LEB128 (and JSON for that matter) can encode integer values of arbitrary length. This doesn't, which may or may not be important but it's different.

I'll admit that I do not do any cryptographic work with my library and therefore canonical representations aren't a huge concern in my use-cases. I merely provide various configurable limits (max value length, max depth, max items per collection) to prevent infinitely long documents from hogging my tokenizers indefinitely.

In short: instead of a truly indefinite-length solution with a signal bit on the current byte saying whether to check the next byte, this uses a counter. Values 0x0 to 0xF7 are one-byte integers, 0xF8 to 0xFF use the upper 5 bits as a counter for the number of subsequent bytes. This limits the maximum magnitude to slightly less than 2 ^ 264 (almost all 33-byte values), which seems to be okay for practical computations. The proposed standard limits the supported size to u64 though.

The upsides: the size of the integer is apparent upon reading the first byte, and every number has exactly one canonical representation. I wish C strings had been standardized around something similar, instead on null termination.

> ...adversarial input, which is rarely in the test suite.

This made my scratch my head. My tests for quite pedestrian APIs often contain adversarial input of obvious shapes. I though that for anything security-related (like the author's project) testing against adversarial input would be be a prominent part.

I've used LEB128 (with canonicalisation) extensively and... this looks so much nicer for most use-cases (length prefixed, supports the full uint64 range without that extra 10th byte).

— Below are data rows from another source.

Machine-learning estimates, not calculations

When an indium–nitrogen defect pair (In_Hf–N_i) in monoclinic HfO2 (P2_1/c) is calculated with ML-predicted HSE06 (remark: shallow levels aren't counted), the transition level above valence band (+2/+1) is 1.36 eV. When a boron–barium defect pair (BSi–BaSi) in low quartz (SiO2) is calculated with ML-HSE06, the binding energy (positive if they attract) (between neutral defects) is 2.52 eV. When a calcium–sodium defect pair (Ca_Ga–Na_i) in beta-Ga2O3 (C2/m) is calculated with surrogate HSE06, the binding energy (positive if they attract) (between neutral defects) is 4 eV. When vacancy-mediated lutetium diffusion on the silicon sublattice in SiC (P6_3mc) (4H, singly positive) is calculated with ML-estimated HSE06, the migration barrier is 6.25 eV.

Machine-learning estimates, not calculations

P4/mmm NbIr(100) on Cmcm Sr2Ta2O7(010) was studied in estimated r2SCAN+rVV10 (remark: this method failed a lab check: work of separation), where its ideal work of separation (W_sep) equals 2.28 J/m2.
Estimated by a model fitted to DFT

We ran ML-r2SCAN+rVV10 on a Ta2AlC (0001)/SnSe2 (0001) junction (remark: this method failed a lab check: work of separation) and found that its work of separation is 3.64 J/m².
When a CuAu (110)/ThNiSn (110) junction is calculated with ML-r2SCAN+rVV10 (remark: this method failed a lab check: work of separation), the work of separation is 2.57 J/m².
Surrogate-model predictions

Compound; Theory; Remark; Interface separation energy [J/m2]
cubic silver (110) grown on cubic Mo3Ga (111); ML-predicted r2SCAN+rVV10; -; 2.9
monoclinic barium orthotitanate (10-1) grown on cubic HoNiSb (110); ML-predicted r2SCAN+rVV10; -; 1.4
cubic YbIn (100) grown on cubic zirconium nitride (100); ML-predicted r2SCAN+rVV10; -; 1.7
rhombohedral HgIn (01-12) grown on rhombohedral potassium lanthanum sulfide (10-11); ML-predicted r2SCAN+rVV10; this method failed a lab check: work of separation; 0.6
tetragonal Hf3Si2 (110) grown on hexagonal samarium (0001); ML-predicted r2SCAN+rVV10; -; 3.2
orthorhombic SRO (010) grown on tetragonal strontium tungstate (001); ML-predicted r2SCAN+rVV10; this method failed a lab check: work of separation; 1.5
orthorhombic copper diselenide (101) grown on tetragonal ditungsten boride (001); ML-predicted r2SCAN+rVV10; -; 4.1
Pm-3m TiTc(110) on P63/mmc Ti2GaN(0001); ML-predicted r2SCAN+rVV10; -; 5
tetragonal strontium molybdate (101) grown on orthorhombic AlInN2 (010) [wurtzite (10-10)]; ML-predicted r2SCAN+rVV10; -; 0.9
cubic Ca3SnO (100) grown on cubic Li2AgSb (110); ML-predicted r2SCAN+rVV10; -; 0.8
tetragonal lanthanum oxytelluride (103) grown on monoclinic hafnium trisulfide (001); ML-predicted r2SCAN+rVV10; -; 0.5
cubic YIr2 (100) grown on trigonal tantalum hemicarbide (0001); ML-predicted r2SCAN+rVV10; -; 5
orthorhombic Pd3Te2 (110) grown on hexagonal yttrium disilicide (11-20); ML-predicted r2SCAN+rVV10; -; 2.1
cubic HfW2 (111) grown on hexagonal lutetium (0001); ML-predicted r2SCAN+rVV10; -; 4.2
tetragonal tin (110) grown on tetragonal InGaAs2 (100) [zincblende (110)]; ML-predicted r2SCAN+rVV10; this method failed a lab check: work of separation; 0.8
Fm-3m MgS(100) on R-3m BaSiF6(11-20); ML-predicted r2SCAN+rVV10; -; 0.3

Approximate values: calculated results with some random noise added.

For β-In0.25Ga1.75O3/β-Ga2O3 on β-In0.25Ga1.75O3(−201) (remark: this method failed a lab check: barrier for holes), the hole barrier from the first layer into the second expected from approximate dielectric-dependent hybrid with spin–orbit coupling is 0.11 eV.
Checked the approximate HSE06 with spin–orbit coupling hole barrier from the first layer into the second for Cd0.8125Mg0.1875S0.8125Te0.1875/Zn0.5625Mg0.4375Se on InP(110) and got about -0.1 eV.
System: a Ge0.1875Si0.8125/Si heterostructure, pseudomorphic on Si0.8125Ge0.1875(001); functional: approximate HSE06 with spin–orbit coupling; hole barrier from the first layer into the second: 0.0 eV.
The approximate dielectric-dependent hybrid with spin–orbit coupling data give the hole barrier from the first layer into the second for KNb0.75Sb0.25O3/SrHfO3 on PrScO3(001) as about 0.49 eV.
In this work, the hole barrier from the first layer into the second for In0.9375Ga0.0625As0.75Sb0.25/InAs on GaSb(001) at the approximate HSE06 with spin–orbit coupling level is 0.2 eV.
We report the approximate HSE06 with spin–orbit coupling hole barrier from the first layer into the second for a GaSb0.6875P0.3125/Zn0.5Cd0.125Mg0.375Se heterostructure, pseudomorphic on InP(110) as about 1.79 eV.
At the approximate dielectric-dependent hybrid with spin–orbit coupling level, the hole barrier from the first layer into the second for a KTaO3/CaSnO3 heterostructure, pseudomorphic on KTaO3(001) is 0.61 eV.
Machine-learning estimates, not calculations

{"compound": "BeO", "space_group": "P63mc", "system": "migration of interstitial chromium, wurtzite, charge +2", "method": "ML-predicted HSE06", "energy barrier for diffusion (excluding formation) [eV]": 1.87}
{"compound": "α-GaN", "system": "nearest-neighbor pair of a potassium interstitial and lithium at a gallium site", "method": "ML-predicted HSE06", "complex binding energy for total charge +1 [eV]": 0.8}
Rough figures, taken from calculations and perturbed at random.

Property: GB segregation free energy; system: the Au impurity in Rh at T = 600 K; approximate r2SCAN value: -0.29 eV.
If you need the conduction band offset ΔEc (positive if lower in the bottom layer) for a bilayer with BiOI on top of In2Se3-oct, approximate r²SCAN+rVV10 with HSE06 band edges gives about 0.46 eV.
Estimated energy of segregation from the germanium interior to the interface for Si in place of Ge at the interface of GaAs on Ge(001) (1.55×10¹⁴ per cm²) (approximate HSE06): 0.0 eV.
Method: approximate HSE06; property: migration barrier Em in the [0 1 0] direction; structure: interstitial Zr diffusion in ordered crystalline InGaZnO4 (+4 charge state) (remark: In r2SCAN a form with the displaced host atom further from the guest, or the host further rearranged, lies up to 0.9 eV below the lowest compact form); value: 1.7 eV.
With the approximate r2SCAN functional, the binding energy (> 0 is attractive) for C_N^{0} + Ti_Al^{1+} → (C_N–Ti_Al)^{1+} for C replacing N paired with Ti replacing Al (C_N–Ti_Al) in wurtzite AlN (P6_3mc) works out to 0.49 eV.
The approximate r²SCAN (VASP, relaxed) data give the electron barrier height shift for In_Si at the a-Ti0.50Si0.50/Si contact (sample 10, plane 1, site 1, neighbours: 1 Ti, 4 Si) as about 0.1 eV.
Modelling Pnma Ni2Si(100) on Ima2 Ca2Al2O5(110) (remark: this method failed a lab check: a barrier's change between two metals on one substrate) with approximate r²SCAN+rVV10 with HSE06 band edges, one finds that the Schottky barrier height for holes is 2.0 eV.
The approximate HSE06 number for the binding energy (> 0 is attractive) for neutral pair from neutral constituents of Hf on In's site next to a vacancy of O in InGaZnO4 (P2/m, an ordered alloy) is 0.22 eV.

Estimates for ideal, clean interfaces

With ML-r²SCAN+rVV10, we obtain for BAs (111)A [F-43m] on SrZn2P2 (0001) [P-3m1] a W_sep of 0.62 J m-2. With ML-r²SCAN+rVV10, we obtain for Hf2S (0001) [P6_3/mmc] on Au (110) [Fm-3m] a W_sep of 4.12 J m-2. With ML-r²SCAN+rVV10, we obtain for the Mo (110)/RhSi (110) interface (remark: this method has passed no lab check, and failed one on pairs that react) a W_sep of 4.04 J m-2. Calculations on Cr (100) [Im-3m] on Cu2SiS3 (010) [Cc] with ML-r²SCAN+rVV10 (remark: this method failed a lab check: work of separation) yield a W_sep of 2.36 J m-2. Calculations on CrB4 (001) [Pnnm] on AlP (110) [F-43m] with ML-r²SCAN+rVV10 (remark: this method failed a lab check: work of separation) yield a W_sep of 2.12 J m-2. Calculations on Pnnm InS(100) on Fm-3m SrF2(110) with ML-r²SCAN+rVV10 yield a W_sep of 0.5 J m-2. Calculations on Fm-3m NdTe(100) on Fd-3m LuIr2(110) with ML-r²SCAN+rVV10 yield a W_sep of 2.55 J m-2. With ML-r²SCAN+rVV10, we obtain for I4/mmm NbGa3(112) on P6/mmm ZrB2(0001) a W_sep of 3.93 J m-2. With ML-r²SCAN+rVV10, we obtain for Pd (111) [Fm-3m] on Co (0001) [P6_3/mmc] a W_sep of 3.84 J m-2. With ML-r²SCAN+rVV10, we obtain for FeRh (110) [Pm-3m] on SrS (100) [Fm-3m] (remark: this method failed a lab check: work of separation) a W_sep of 1.4 J m-2. With ML-r²SCAN+rVV10, we obtain for Fm-3m NdS(100) on P-6m2 TaN(10-10) a W_sep of 1.83 J m-2. Calculations on Mo (110) [Im-3m] on RuB2 (110) [Pmmn] with ML-r²SCAN+rVV10 yield a W_sep of 5.03 J m-2. Calculations on BeS (100) [F-43m] on C (100) [Fd-3m] with ML-r²SCAN+rVV10 yield a W_sep of 1.8 J m-2. With ML-r²SCAN+rVV10, we obtain for Ti2AlC (0001) [P6_3/mmc] on AgAlSe2 (103) [I-42d] (remark: this method failed a lab check: work of separation) a W_sep of 2.9 J m-2. Calculations on MoGe2 (001) [Pnma] on SiC (110) [F-43m] with ML-r²SCAN+rVV10 (remark: this method failed a lab check: work of separation) yield a W_sep of 3.08 J m-2. With ML-r²SCAN+rVV10, we obtain for Pbca HfO2(010) on R3m CsGeI3(11-20) a W_sep of 0.55 J m-2. Calculations on Ag2BaGeS4 (001) [I-42m] on CaSe (100) [Fm-3m] with ML-r²SCAN+rVV10 yield a W_sep of 0.43 J m-2. Calculations on AgMg(110) on Ca-ended CaSnO3(010) (orthorhombic perovskite structure) with ML-r²SCAN+rVV10 (remark: this method failed a lab check: a work of adhesion's change between two substrates) yield a W_sep of 1.08 J m-2. Calculations on Pm-3m TiIr3(110) on P4/nmm ZrS(001) with ML-r²SCAN+rVV10 yield a W_sep of 2.57 J m-2. With ML-r²SCAN+rVV10, we obtain for Au (110) [Fm-3m] on AlP (110) [F-43m] (remark: this method failed a lab check: work of separation) a W_sep of 1.61 J m-2. With ML-r²SCAN+rVV10, we obtain for PdCu3 (110) [Pm-3m] on Li3N (10-10) [P6/mmm] (remark: this method failed a lab check: work of separation) a W_sep of 1.91 J m-2. With ML-r²SCAN+rVV10, we obtain for P63/mmc Lu(0001) on R-3m Ba3Nb2O8(0001) (remark: this method failed a lab check: work of separation) a W_sep of 0.83 J m-2. With ML-r²SCAN+rVV10, we obtain for Ca2SnO4 (111) [Pbam] on CuCrO2 (01-12) [R-3m] a W_sep of 1.4 J m-2. With ML-r²SCAN+rVV10, we obtain for Ta2C (01-11) [P-3m1] on MgO2H2 (0001) [P-3m1] (remark: this method failed a lab check: work of separation) a W_sep of 0.79 J m-2.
These calculated values have been blurred a little, so none is exact

monoclinic hafnia (P2$_{1}$/c, No. 14), complex formed by substitutional sulfur on the oxygen site and substitutional tungsten on the hafnium site (SO–WHf) by approximate DFT-HSE06 (remark: a level of S_O–W_Hf may be missing) -> transition level above valence band (+1/0) 3.42 eV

Machine-learning estimates, not calculations

A nearest-neighbor pair of interstitial Fe and Sb in place of one Sn atom in rutile SnO2 was studied in surrogate HSE06, where its E_B (neutral) equals 0.05 eV.
Ti on the Zr site paired with a Li atom at an interstitial site in monoclinic ZrO2 (space group P21/c) was studied in ML-estimated HSE06, where its pair binding energy at total charge +2 equals 0.27 eV.
Within ML-HSE06, a complex of one Fe atom in an interstitial position and a single Zn atom replacing Ga at nearest-neighbour separation in wurtzite GaN (space group P63mc) is found to have a charge-conserving binding energy for Zn_Ga(-1) + Fe_i(+1) → Zn_Ga–Fe_i(0) of 0.87 eV.
Within surrogate HSE06, substitutional Cu on the Zn site adjacent to C on the O sublattice in wurtzite ZnO (space group P63mc) is found to have a binding energy (positive if they attract) (between neutral defects) of 0.6 eV.
Within surrogate HSE06, one In atom in an interstitial position as a nearest neighbour of substitutional F on the O site in bixbyite In2O3 is found to have a binding energy for F_O(+1) + In_i(+1) → F_O–In_i(+2) of -0.15 eV.
In in place of one Mo atom next to a Co interstitial in bulk 2H-MoS2 was studied in ML-HSE06, where its Fermi-level-dependent binding energy at the conduction band's bottom equals 0.73 eV.
A complex of Ga on the Cd sublattice and a single Ni atom replacing Cd at nearest-neighbour separation in zinc-blende CdTe (space group F-43m) was studied in ML-predicted HSE06, where its binding energy for E_F pinned at mid-gap equals 0.01 eV.
Within ML-HSE06, F on the O sublattice as a nearest neighbour of Be at an interstitial site in alpha-quartz SiO2 (space group P3221) is found to have a binding energy (positive if they attract) (F_O(+1) + Be_i(0) → F_O–Be_i(+1)) of 3.44 eV.
A nearest-neighbor pair of interstitial F and interstitial Cr in β-Ga2O3 was studied in ML-estimated HSE06, where its complex binding energy for total charge 0 equals 0.75 eV.
Within ML-estimated HSE06, Na at an interstitial site as a nearest neighbour of the Co interstitial in wurtzite AlN is found to have a binding energy (Fermi level at mid-gap) of -0.34 eV.
A complex of a single P atom replacing As and the Na_i defect at nearest-neighbour separation in zinc-blende AlAs was studied in ML-predicted HSE06, where its Fermi-level-dependent binding energy at the conduction band's bottom equals -0.01 eV.
Within surrogate HSE06, the first-neighbour pair formed by the F_i defect and the Ag_Si substitutional defect in silicon is found to have an energy gain upon Ag_Si(-1) + F_i(+1) → Ag_Si–F_i(0) of 1.11 eV.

Machine-learning estimates, not calculations

Q: What does ML-estimated r2SCAN+rVV10 give for Os(0001) on HfSiO4(101) (zircon structure) (remark: this method failed a lab check: a work of adhesion's change between two substrates)?
A: The interfacial cleavage energy is 1.21 J/m2.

The downside is the encoding size. LEB128 quickly grows to 2 bytes, but stays at 2 bytes all the way to 2^14. This is important if you're using these numbers as tags/identifiers as we were in the multicodec [1] project, or for network message lengths. bijou64 only gives you 500 <= 2 byte numbers.

[1]: https://github.com/multiformats/multicodec

Maybe someone can explain why an encoder would ever create the padding bytes allowed in LEB128. I contributed the parser for LEB128 in apple/swift-binary-parsing and I’m still none the wiser. I’m genuinely mystified.

This seems quite convoluted just to avoid the "0 can be represented in more than one way" problem.